All feelings have “signal value” meaning they are there to guide our behavior. Anxious feelings for instance guide us to be vigilant for signs of danger. If we never felt those feelings we wouldn’t take necessary precautions and would thereby expose ourselves to risk. Think of what can happen when a young person isn’t sufficiently anxious in the presence of a predator. Similarly anger signals the need to take action to set boundaries to correct a wrong. What does sadness signal? What is its purpose?

A Time to Mourn

Sadness signals the need for healing. Whereas anger arouses us and energizes us to take strong steps sadness makes us want to go to bed and stay there. Fear increases our alertness and causes us to take action to protect ourselves but sadness brings us to a halt. Confusion and distress prompt us to search for answers to seek relief but sadness makes us retreat into ourselves to withdraw from the world and everyone in it.

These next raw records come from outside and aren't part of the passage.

DFT results

compound & symmetry & case & theory & remark & result & experiment \\
\hline
cubic zinc telluride & - & +1.5% shear strain between [110] and [001] & PBEsol & - & calculated E$_{g}$ 1.2 eV & unstrained ZnTe (zinc blende, F-43m): band gap 2.25 eV \\
Rb2LiIrI6 & P-3m1 & - & HSE06 & - & a-axis length 8.061 angstrom; lattice constant c 7.159 angstrom; calculated density 4.664 g/cm³; average distance from each atom to its closest neighbor 2.937 angstrom; min. Rb–1NN distance 3.812 angstrom; maximum distance from Rb to its first-shell neighbors 4.042 angstrom & - \\
Nb-Rh-Pd compound NbRh$_{2}$Pd & #123 & - & HSE06 & - & ΔE$_{f}$ -0.6 eV per atom & - \\
ordered PbS$_{0.8}$Se$_{0.2}$ & #12 & - & r2SCAN & - & ⟨d⟩ from the Pb site to its 6 NNs 3.008 angstrom & - \\
SrBi2O6 & P-31m & at 6 GPa & HSE06+BSE & - & exciton binding energy (lowest direct state) 0.497 eV; refractive index at λ = 589 nm from the Bethe–Salpeter equation 2.267 & - \\
Zn-Y-Pd compound ZnYPd$_{2}$ & #123 & - & PBEsol & without LO-TO splitting & top zone-centre optical mode 200 cm-1 & - \\
Ta-Zn-Ga compound TaZnGa$_{2}$ & #123 & - & r²SCAN+rVV10 & - & ΔE$_{f}$ -0.1 eV per atom & - \\
Nb5Mo & Cmmm & -3.6% uniaxial strain along [010], other dimensions held & r2SCAN & without LO-TO splitting & top zone-centre optical mode 250 cm-1 & - \\
Cs2CaMgSb2 & P-4m2 & - & r2SCAN & - & lowest optical-branch frequency at the BZ center (negative for an imaginary mode) 46.98 cm-1; isotropic average of the lattice thermal conductivity tensor at room temperature 1.256 W m⁻¹ K⁻¹; 300 K lattice thermal conductivity (LTC) transverse to the c axis 1.545 W m⁻¹ K⁻¹; κ$_{L}$,c(300 K) 0.679 W m⁻¹ K⁻¹; average lattice thermal conductivity of the isotopically pure crystal at room temperature 1.263 W m⁻¹ K⁻¹ & - \\
Ga2AlP2N & I-4m2 & - & PBEsol & - & C13 79.13 GPa; C33 154.3 GPa; C44 67.87 GPa; VRH Poisson's ratio 0.274; H$_{V}$ (empirical estimate) 8.477 GPa; aggregate compressional wave velocity V$_{P}$ 6.746 km s⁻¹ & - \\
Ca-Zn-Ag compound CaZn$_{2}$Ag$_{2}$ & #139 & - & WC & doubtful: it includes the strain energy of another functional's geometry & ΔE$_{f}$ -0.2 eV per atom & - \\
ZrPtIn & F-43m & - & MS2 & - & DOS within ~0.2 eV of E$_{F}$ 1.919 states/eV per atom; mean magnitude of the group velocity on the Fermi surface 1.610 10⁵ m/s & - \\
zinc-blende gallium antimonide & #216 & +2.4% biaxial strain in the (111) plane & r2SCAN & doubtful: the gap is so narrow that the bands may be crossed or inverted & calculated smallest direct gap 0.184 eV & unstrained GaSb (F-43m): band gap 0.8 eV (80 K, optical absorption edge) \\
Zr2N2Se & P63/mmc & - & LDA & without LO-TO splitting & top zone-centre optical mode 640 cm-1 & - \\
ordered Sr$_{0.5}$Ca$_{0.5}$Cl$_{2}$ & #129 & 2 + 2 superlattice & HSE06 & - & calculated E$_{g}$ 6.5 eV & - \\
RbTlHfF$_{6}$ (rubidium thallium hafnium fluoride) & #149 & - & r2SCAN & - & electron band mass 1.23 m₀ & - \\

In other words sadness tells us to stop what we are doing and nurse our wounds. Like the physical pain of a bodily injury sadness is the aching of a broken heart. Brain scans show that both physical and emotional pain affect the same areas of the brain — the anterior insula and the anterior cingulate cortex both of which trigger a corresponding activation in the peripheral nervous system. Like physical pain emotional pain literally hurts. And just as a physical injury requires rest for its repair the hurting heart requires rest for its healing.